It will all be over later today, one way or the other, after a bizarre and unenviable election process: The United States of America, still the greatest economic and military force on the planet, at least for now, will have, to all intents and purposes, a new leader, either Mr. Trump or Ms. Clinton, neither of whom seems ready nor worthy of the office. The difference is that Clinton is vehemently pro-‘choice’, while Trump, whatever his other foibles, along with his running mate Pence, have declared themselves pro-life. We sometimes have to choose the lesser of two evils, and politics is the art of the practical and possible, not the ideal.
Someone mentioned to me today that Abraham Lincoln was a third-party candidate, so one never really knows what will happen, but, if my brief and rather superficial knowledge of United States history tells me anything, things were different in the spring of 1861. But I sort of agree with the late Joseph Sobran, that no one can really govern the current United States, with such immense power over 300 million-plus, concentrated in a few acres in Washington, D.C.. As I concluded a recent post, the whole Augean stables and the privileged class of our benighted rulers needs a thorough catharsis.
Will the fall of 2016 be the beginning of the fall of the Republic? I, and many others, wonder. Rome did not fall all at once on that fateful September day in 476 when the German ‘barbarian’ Odovacar, who was a soldier of the Roman army and spoke fluent Latin and so was not really a ‘barbarian’, deposed little Romulus Augustulus, the last Roman emperor, properly speaking. There are those who say Rome never ‘fell’ at all, pace Gibbon, but simply transformed, as things are always transforming, sometimes more significantly than others.
So I suppose we are in for just such a transformation, which may or may not be the end of the U.S., at least as we know, or have known, it, and I wonder if there is our very own Odovacar waiting in the wings…
I was teaching the document on the priesthood from Vatican II the other day, and was pleased to be reminded that the natural requirements listed for candidates for the priesthood, an authoritative role if ere there was one (or should be), overlapped quite nicely with the ones I listed in my recent post on the requirements for leadership: As the decree, Presbyterorum Ordinis, states, praising “certain virtues” which “contribute a great deal” to the perfection of the priesthood:
such as goodness of heart, sincerity, strength and constancy of mind, zealous pursuit of justice, affability, and others
But, alas, the Thomas Mores of this world are few and far between. We live with the rulers we have, and whom God in His mysterious providence, sends, either as a reward or a punishment or, like many things, a bit of both.
Here’s hoping that whoever is elected will steer the United States away from its Obama-esque descent into crony socialism, or what the great Pope Saint John Paul II termed ‘state capitalism’, with the worst of both. If one would like to read the dire effects of over-governmental interference in the economy, however well-intended, peruse this grim article on Venezuela, which has by any number of measures the worst economy in the entire world. This was all predicted by the prescient Maggie Thatcher, who once declared with droll British humour that the problem with socialism is that you eventually run out of other people’s money.

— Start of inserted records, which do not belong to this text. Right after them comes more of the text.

First-principles data

When Pb4Se5S3 (space group Cm, No. 8) is calculated with HSE06, the energy relative to the composition-weighted average of PbS2 and PbSe2 in their Fd-3m forms is 1.631 meV/atom.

Simulation summary

| compound | space group | method | remark | highest phonon wavenumber at q = 0 (without LO–TO splitting) [cm-1] |
|---|---|---|---|---|
| TlBiS2 | R-3m | DFT-r2SCAN | without LO-TO splitting | 244 |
DFT results

amorphous InGaZnO4 with a low mass density of 5.53 g cm⁻³, Zn atom (neighbours O at 1.84, 1.93 and 1.95 Å; nearest metal In at 3.05 Å; 2.24 Å from the defect) at an O vacancy (charge +2; the missing O was bonded to 2 In, 1 Ga and 1 Zn; nearest metals Zn at 2.2 Å, In at 2.5 Å, In at 2.6 Å, Ga at 3.0 Å and Ga at 3.3 Å) by r²SCAN (remark: such values missed their lab check; a learned potential made the glass; includes a lasting rearrangement of the glass) => ⁶⁷Zn quadrupolar coupling constant C_Q 47.8 MHz, electric field gradient asymmetry parameter 0.59
amorphous 1:3:6 indium-gallium-zinc oxide, Zn atom (bonded to 4 O; 3.08 Å from the defect) at interstitial H (charge +1; as a hydroxyl; nearest metals Zn at 2.5 Å, Zn at 2.5 Å, In at 2.7 Å, Ga at 2.9 Å and Zn at 3.0 Å) by HSE06 on r2SCAN geometries (remark: such values missed their lab check; a learned potential made the glass; the structure isn't a minimum in HSE06) => ⁶⁷Zn quadrupolar coupling constant C_Q 34.4 MHz
a-In-Zn-O (cation ratio In:Zn = 1:1), Zn atom (bonded to 5 O at 1.91 to 2.50 Å), no defects, quench #4 by LAK on r2SCAN geometries (remark: such values missed their lab check; a learned potential made the glass) => ⁶⁷Zn quadrupolar coupling constant C_Q -25.0 MHz
a-Ga-Zn-O (cation ratio Ga:Zn = 1:5), Zn atom (bonded to 4 O; 3.84 Å from the defect) (the lower in coupling of 2 such) at an O vacancy holding two H (charge +2; as one H on metal and a hydroxyl; the missing O was bonded to 4 Zn; nearest metals Zn at 2.1 Å, Zn at 2.2 Å, Zn at 2.3 Å, Zn at 2.8 Å and Zn at 3.7 Å) by HSE06 on r2SCAN geometries (remark: such values missed their lab check; a learned potential made the glass) => ⁶⁷Zn quadrupolar coupling constant C_Q -27.6 MHz
amorphous 1:3:2 indium-gallium-zinc oxide, Zn atom (bonded to 5 O at 1.93 to 2.47 Å), no defects, quench #3 by HSE06 on r2SCAN geometries (remark: such values missed their lab check; a learned potential made the glass) => ⁶⁷Zn quadrupolar coupling constant C_Q 22.0 MHz
amorphous 2:2:1 indium-gallium-zinc oxide, Zn atom (bonded to 4 O at 1.90 to 2.01 Å), no defects, quench #2 by r2SCAN with semicore states (remark: such values missed their lab check; a learned potential made the glass) => ⁶⁷Zn quadrupolar coupling constant C_Q 26.1 MHz
a-Ga-Zn-O (cation ratio Ga:Zn = 1:2), Zn atom (bonded to 4 O at 1.94 to 2.05 Å), no defects, quench #1 by HSE06 on r2SCAN geometries (remark: such values missed their lab check; a learned potential made the glass) => ⁶⁷Zn quadrupolar coupling constant C_Q -14.4 MHz
a-In-Zn-O (cation ratio In:Zn = 2:1), Zn atom (bonded to 4 O at 1.91 to 2.09 Å), no defects, quench #2 by LAK on r2SCAN geometries (remark: such values missed their lab check; a learned potential made the glass) => ⁶⁷Zn quadrupolar coupling constant C_Q 24.4 MHz
amorphous In-Zn oxide (In:Zn = 1:5), Zn atom (bonded to 3 O; to 4 O without the defect; 1.85 Å from the defect) at an O vacancy (charge 0; the missing O was bonded to 4 Zn; nearest metals Zn at 1.5 Å, Zn at 1.8 Å, Zn at 2.0 Å, Zn at 2.4 Å and Zn at 3.2 Å) by HSE06 on r2SCAN geometries (remark: such values missed their lab check; a learned potential made the glass) => ⁶⁷Zn quadrupolar coupling constant C_Q 17.8 MHz
a-In-Zn-O (cation ratio In:Zn = 1:3), Zn atom (bonded to 4 O at 1.97 to 2.01 Å), no defects, quench #2 by HSE06 on r2SCAN geometries (remark: such values missed their lab check; a learned potential made the glass) => ⁶⁷Zn quadrupolar coupling constant C_Q 12.3 MHz
amorphous 5:1:6 indium-gallium-zinc oxide, Zn atom (bonded to 4 O; 1.82 Å from the defect) at an O vacancy (charge +2; the missing O was bonded to 1 In and 3 Zn; nearest metals Zn at 1.8 Å, Zn at 2.4 Å, Zn at 2.5 Å, Zn at 2.9 Å and In at 3.2 Å) by LAK on r2SCAN geometries (remark: such values missed their lab check; a learned potential made the glass) => ⁶⁷Zn quadrupolar coupling constant C_Q 12.8 MHz
amorphous In-Ga-Zn oxide (In:Ga:Zn = 5:1:3), Zn atom (bonded to 4 O; 3.02 Å from the defect) at interstitial H (charge -1; as H on metal; nearest metals In at 1.9 Å, In at 2.1 Å, Ga at 2.2 Å, Zn at 3.0 Å and Zn at 3.1 Å) by r²SCAN (remark: such values missed their lab check; a learned potential made the glass; usually not the lowest form at this charge) => ⁶⁷Zn quadrupolar coupling constant C_Q -22.0 MHz, electric field gradient asymmetry parameter 0.56
amorphous In-Ga-Zn oxide (In:Ga:Zn = 3:1:2), Zn atom (bonded to 4 O; 3.54 Å from the defect) at an O vacancy (charge 0; the missing O was bonded to 2 In and 2 Zn; nearest metals Zn at 1.7 Å, In at 2.0 Å, Zn at 2.3 Å, In at 2.5 Å and In at 3.2 Å) by HSE06 on r2SCAN geometries (remark: such values missed their lab check; a learned potential made the glass; it may ionize in a larger cell) => ⁶⁷Zn quadrupolar coupling constant C_Q 21.5 MHz
amorphous 3:1:1 indium-gallium-zinc oxide, Zn atom (bonded to 5 O; 3.83 Å from the defect) at interstitial H (charge -1; as a hydroxyl; nearest metals In at 2.5 Å, Zn at 2.7 Å, In at 2.7 Å, In at 2.8 Å and In at 3.1 Å) by HSE06 on r2SCAN geometries (remark: such values missed their lab check; a learned potential made the glass; it may ionize in a larger cell; metals trap two of the electrons, and in HSE06 such forms are almost never as stable as charge +1; includes a lasting rearrangement of the glass) => ⁶⁷Zn quadrupolar coupling constant C_Q 28.6 MHz
amorphous In-Ga-Zn oxide (In:Ga:Zn = 2:1:2), Zn atom (bonded to 4 O; to 5 O without the defect; 2.94 Å from the defect) at interstitial H (charge -1; as H on metal; nearest metals Ga at 1.6 Å, Ga at 2.1 Å, Zn at 2.9 Å, Ga at 3.2 Å and Ga at 3.2 Å) by r²SCAN (remark: such values missed their lab check; a learned potential made the glass; usually not the lowest form at this charge) => ⁶⁷Zn quadrupolar coupling constant C_Q 14.2 MHz, electric field gradient asymmetry parameter 0.78
amorphous 2:1:1 indium-gallium-zinc oxide, Zn atom (bonded to 4 O and 1 H; to 5 O without the defect; 2.08 Å from the defect) at an O vacancy holding two H (charge +2; as one H on metal and a hydroxyl; the missing O was bonded to 2 Ga and 1 Zn; nearest metals Ga at 1.8 Å, Ga at 1.9 Å, Zn at 2.1 Å, Ga at 2.5 Å and Ga at 3.7 Å) by r²SCAN (remark: such values missed their lab check; a learned potential made the glass) => ⁶⁷Zn quadrupolar coupling constant C_Q -39.8 MHz, electric field gradient asymmetry parameter 0.87
amorphous 1:1:4 indium-gallium-zinc oxide, Zn atom (bonded to 4 O; to 5 O without the defect; 2.57 Å from the defect) at an O vacancy (charge 0; the missing O was bonded to 1 In, 1 Ga and 2 Zn; nearest metals Ga at 1.6 Å, Zn at 1.7 Å, In at 2.4 Å, Zn at 2.6 Å and Zn at 3.3 Å) by LAK on r2SCAN geometries (remark: such values missed their lab check; a learned potential made the glass) => ⁶⁷Zn quadrupolar coupling constant C_Q -18.3 MHz
amorphous In-Ga-Zn oxide (In:Ga:Zn = 4:1:1), Zn atom (bonded to 4 O; 3.46 Å from the defect) at an O vacancy (charge 0; the missing O was bonded to 1 In, 1 Ga and 2 Zn; nearest metals Ga at 1.6 Å, In at 1.7 Å, Zn at 2.4 Å, Zn at 2.5 Å and Zn at 3.5 Å) by r²SCAN (remark: such values missed their lab check; a learned potential made the glass) => ⁶⁷Zn quadrupolar coupling constant C_Q -28.7 MHz, electric field gradient asymmetry parameter 0.69
amorphous In-Ga-Zn oxide (In:Ga:Zn = 1:1:2), Zn atom (bonded to 4 O; 3.15 Å from the defect) at an O vacancy holding one H (charge +1; as H on metal; the missing O was bonded to 1 In, 1 Ga and 2 Zn; nearest metals Zn at 1.6 Å, In at 2.0 Å, Ga at 2.5 Å, Zn at 3.1 Å and Zn at 3.3 Å) by LAK on r2SCAN geometries (remark: such values missed their lab check; a learned potential made the glass; includes a lasting rearrangement of the glass) => ⁶⁷Zn quadrupolar coupling constant C_Q -11.8 MHz
amorphous 2:3:1 indium-gallium-zinc oxide, Zn atom (bonded to 3 O; to 4 O without the defect; 2.47 Å from the defect) at an O vacancy holding two H (charge +2; as one H on metal and a hydroxyl; the missing O was bonded to 2 In, 1 Ga and 1 Zn; nearest metals Ga at 1.8 Å, In at 2.2 Å, Zn at 2.5 Å, In at 2.5 Å and In at 3.6 Å) by HSE06 on r2SCAN geometries (remark: such values missed their lab check; a learned potential made the glass) => ⁶⁷Zn quadrupolar coupling constant C_Q 49.1 MHz
amorphous 4:2:3 indium-gallium-zinc oxide, Zn atom (bonded to 5 O at 2.01 to 2.33 Å), no defects, quench #3 by HSE06 on r2SCAN geometries (remark: such values missed their lab check; a learned potential made the glass) => ⁶⁷Zn quadrupolar coupling constant C_Q 35.8 MHz
a-In-Zn-O (cation ratio In:Zn = 5:1), Zn atom (neighbours O at 1.84, 1.88 and 1.97 Å; nearest metal In at 3.20 Å; 3.71 Å from the defect) at interstitial H (charge +1; as a hydroxyl; nearest metals In at 2.4 Å, In at 2.5 Å, In at 2.6 Å, In at 2.8 Å and In at 3.3 Å) by LAK on r2SCAN geometries (remark: such values missed their lab check; a learned potential made the glass) => ⁶⁷Zn quadrupolar coupling constant C_Q 56.2 MHz, electric field gradient asymmetry parameter 0.38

People will sometimes ask me, to whom does a country owe its debt? That is a complex question, and Deacon Chabot has his own take on that. But you may read in said article that the current Presidente of Venezuela, Nicolas Maduro, who succeeded the tragic-comical-pathetic Hugo Chavez (Maduro claims to hear Chavez’ voice guiding him from the afterlife), now has to decide whether to pay his Chinese creditors (who prefer payments in oil, rather than the near-worthless Bolivar), or to feed the once-prosperous country’s schoolchildren.
But if you want a rather Catholic take on the reality behind the quasi-‘socialist’ hero Robin Hood, who would ‘rob from the rich and give to the poor’, check out Ms. Balestri’s article on the English crusader and his band of merry men.
Mary, conceived without sin, pray for us who have recourse to thee.
Our Lady of the Immaculate Conception, patron of the United States, ora pro nobis!